◆ **Task statement**
Look through the lines below; wherever the word "Cmcm" appears, copy that line.

◆ **Raw data**

--

Relaxed structures: HfSi

In HfSi, every Hf atom was replaced by Sr, Ba, Lu or Ta. Each began in the structure of HfSi, and the atoms and the lattice relaxed within its symmetry.

HfSi (Cmcm), relaxed in MS-B86bl (VASP):
{"group": "Cmcm", "cell": {"a": 3.697, "b": 9.796, "c": 3.724}, "sites": [["Hf", "4c", 0, 0.1464, 0.75], ["Si", "4c", 0, 0.421, 0.75]]}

--

◆ **Expected answer**
HfSi (Cmcm), relaxed in MS-B86bl (VASP):
{"group": "Cmcm", "cell": {"a": 3.697, "b": 9.796, "c": 3.724}, "sites": [["Hf", "4c", 0, 0.1464, 0.75], ["Si", "4c", 0, 0.421, 0.75]]}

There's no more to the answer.